Friday, March 5, 2010

TRIPS AND PICNICS

Even on the peneplain of the northern prairie, there are little knots and variations.

This is Thunder Hill! Seen from the south. I don't know whether it's a glacial moraine or a primordial reef in an ancient sea or simply a more durable and therefore less erodable stretch of land. Those clumps of vegetation, groves of trees planted to be windbreaks, are called "poplar bluffs."


Glenn has found a roadside berry patch. Looks like buffalo berries to me and that would fit the terrain. They are small, intensely red, very astringent berries that have good flavor when sweetened or, as the Indians did, mixed with dried pounded meat to make pemmican, a source of vitamins through winter. One doesn't eat many off the bush! They have formidable thorns and are usually gathered by spreading something under the bushes and then thrashing the bushes vigorously with a stick.

But now I see that my father's caption is "Picking 'Saskatoon berries' on Thunder Hill." Saskatoons, sarvisberries, service berries, are fairly tasty and also make good pemmican. They are blander than huckleberries, but an important ingredient in the sacred soup at ceremonies and easy to dry for preservation.

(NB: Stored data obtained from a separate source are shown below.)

a-In–Ga–Zn–O with cation ratio In:Ga:Zn = 2:1:1, Ga atom (neighbours O at 1.82, 1.88 and 1.88 Å; H at 1.63 Å; nearest metal Zn at 3.15 Å; 1.63 Å from the defect) at an O vacancy holding one H (charge -1; as H on metal; the missing O was bonded to 2 Ga and 1 Zn; nearest metals Ga at 1.7 Å, Ga at 1.9 Å, Zn at 2.4 Å, Ga at 2.6 Å and Ga at 3.7 Å)
functional: LAK on r²SCAN geometries
remark: such values missed their lab check; a learned potential made the glass; the structure isn't a minimum in HSE06; metals trap two of the electrons, and in HSE06 such forms are almost never as stable as charge +1
⁷¹Ga C_Q: -13.5 MHz
quadrupolar asymmetry: 0.82

cubic Ag (elemental silver) (Fm-3m), sheared along [1-10] on (110), cell otherwise free to relax
functional: DFT-PBEsol
shear component of the Cauchy stress at an imposed shear strain of 17.5%: 1.60 GPa
shear component of the Cauchy stress at an imposed shear strain of 21%: 1.38 GPa

a-In–Ga–Zn–O with cation ratio In:Ga:Zn = 3:2:1, O atom (bonded to 3 In and 1 Ga; 3.29 Å from the defect) at interstitial H (charge -1; as H on metal; nearest metals In at 1.9 Å, In at 1.9 Å, Zn at 2.7 Å, In at 3.2 Å and In at 3.3 Å)
functional: LAK on r²SCAN geometries
remark: such values missed their lab check; a learned potential made the glass; usually not the lowest form at this charge
C_Q(¹⁷O): -2.50 MHz

fluorinated monoclinic HfO2(-111), with 18.3 F per nm², top Hf atom (originally bonded to already come out onto the surface, 6.3 Å from its site, and has 6 F) carrying 3 HCOO (the surface has 3 F fewer), in a rebuilt form of the surface, 1.31 nm² cell
functional: r²SCAN+rVV10
remark: the surface has many rebuilt forms, and lower ones may exist; the surface is metastable, as it has a lower form
Bader atomic charge of Hf: 2.85 e
total Bader charge on the ligands: -2.06 e
Δz of the Hf atom (positive outward): -0.06 Å
smallest bond length linking the hafnium atom to the surface: 2.05 Å
number of surface bonds retained by the Hf atom: 2

α-cristobalite SiO2(101) slab bearing 4.9 single silanols (≡Si-OH) per square nanometer of surface, band of the wag of SiH2 bonded to I and O (mixed with the bend of OH bonded to Si; one mode per cell) at the reacting site before the step O-SiH2I* + H2O → O-SiH2(OH)* + HI (earlier: SiH2I2 binds at O-H and loses I as HI), cell covering 1.6 square nanometres
functional: DFT-PBEsol
remark: not checked against measurements
infrared intensity I_⊥ (per cell, field perpendicular to the surface plane): 79 km/mol

the reaction Al(CH3CH(CH2)CH3)2(acac)* → Al(CH3CH(CH2)CH3)2* + acac* on Al-terminated θ-CuAl2(001), acac: acetylacetonate
functional: harmonic transition-state theory on optB88-vdW//rev-vdW-DF2
remark: the same calculation in rev-vdW-DF2 missed its lab check on barriers; DFT didn't follow the whole path
200 °C forward rate constant, log10(k/s⁻¹): -2.3
300 °C forward rate constant, log10(k/s⁻¹): 0.6
400 °C forward rate constant, log10(k/s⁻¹): 2.7
log10 of the fraction of gas-phase collisions with the surface that lead to reaction at 300 °C: -0.6

Mg-doped, O-deficient tetragonal ZrO2 (P42/nmc) with Mg on 3.12% of cation sites and compensating vacancies on 1.56% of O sites, polar-phase (111) in-plane lattice, ε_∥ = -1%, this phase in its lowest-energy epitaxial orientation, single quasirandom Zr31MgO63 supercell
functional: r²SCAN+rVV10
mass per unit volume: 6.009 g/cm3
effective frequency of the polar phonons: 207 cm-1

TiSi2 (Fddd), Pd migration by the vacancy mechanism, on Si's site, paired with a vacancy of Si, axes a < b < c, rich limits set by the pure elements or spontaneous vacancies, ignoring other compounds
functional: DFT (r2SCAN)
remark: this method missed its lab check; an upper bound; diffusion in real samples may be far faster
activation energy of diffusion with equilibrium vacancies, Ti-rich: 2.02 eV
activation energy of diffusion with equilibrium vacancies, Si-rich: 2.81 eV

The back of the photo says "Henderson and Strachan families picnicking on the Swan River." The picture is blurry and it's hard to tell whether that "boat" is actually afloat or resting on the bottom of this shallow place, possibly the "rapids" though I don't see that slanting tree. The women in their white dresses are clustered while the boys, as usual, are all over the place. The dark man on the gravel bar to the right seems to be looking down or holding a camera in front of himself. This idyllic scene calls out for a Impressionist painter to capture the afternoon light, the reflections, the trees like a palisade.



This is dated September 5, 1920 and says, "Rose Henderson and Doverspike's tame coyote." Animal theorists would have a lot to say about the human habit of making pets out of the infant versions of predators we otherwise try to kill, but it DOES look like a dog! Might not stay tame very much longer. Puberty tends to make even humans a little feral.